Chief of Staff, Fleet Command, Commodore Luke Charles-Jones described Admiral Mayer as visionary.

“Rarely have any of us encountered someone who so readily displays his conviction, passion, energy and pride,” he said.

“His remarkable leadership to instil pride, teamwork and esprit de corps through the reinvigoration of sport, physical training, adventure training and other health and wellbeing programs has inspired us all.”

Joining the RAN with Rear Admiral Mayer in 1984, incoming Commander, Australian Fleet Rear Admiral Jonathan Mead said three things were certain those 33 years earlier.

“Death, taxes, and that one day, Stu Mayer would be Fleet Commander,” he said.

“Because all throughout my career, and amongst our peers from the ’84 class, we’ve looked on with envy in the way with which he has distinguished himself.

“He has been an outstanding servant of the navy and the nation.”

In his final words as Fleet Commander, Rear Admiral Mayer encouraged sailors to honour their heritage.

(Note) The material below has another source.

Calculated properties

formula  symmetry  case  functional  remark  reduction of the lattice thermal conductivity at 300 K [%]  added thermal resistivity at 300 K [m K/kW]
zinc-blende aluminum phosphide  F-43m, cubic  substitutional Sn impurity at the Al site (SnAl), charge +1, defect conc. 1E20 cm-3, w/o free-carrier scattering  PBEsol (partly with r²SCAN force constants) + T-matrix and Boltzmann transport  the same calculation in r2SCAN missed its lab check on dopants that give free carriers; the defect's scattering is probably a little low  53  13
cubic boron nitride  -  substitutional Mg impurity at the B site (MgB), q = +1, S = 2/2, without phonon–carrier scattering, n_def = 1×10²⁰ cm⁻³  r²SCAN + T-matrix and Boltzmann transport  this method missed its lab check on dopants that give free carriers; the defect's scattering is probably a little low; leaves out scattering by the defect's spin or reorientation; rough, as its spin state depends on the k-points; sensitive to a small gap between the defect's levels  56  1.6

“Our Navy story isn’t about any one of us, our Navy story goes for 100 years and more, we’re just part of that.

“Our job is to make sure we live up to the honour of that heritage and we leave our heritage in a better place than when we picked it up.

“I ask you to continue to do that, because you have knocked it out of the park in the last couple of years.

“It has been an honour to be the fleet commander. I will never forget it. Thank you very much.”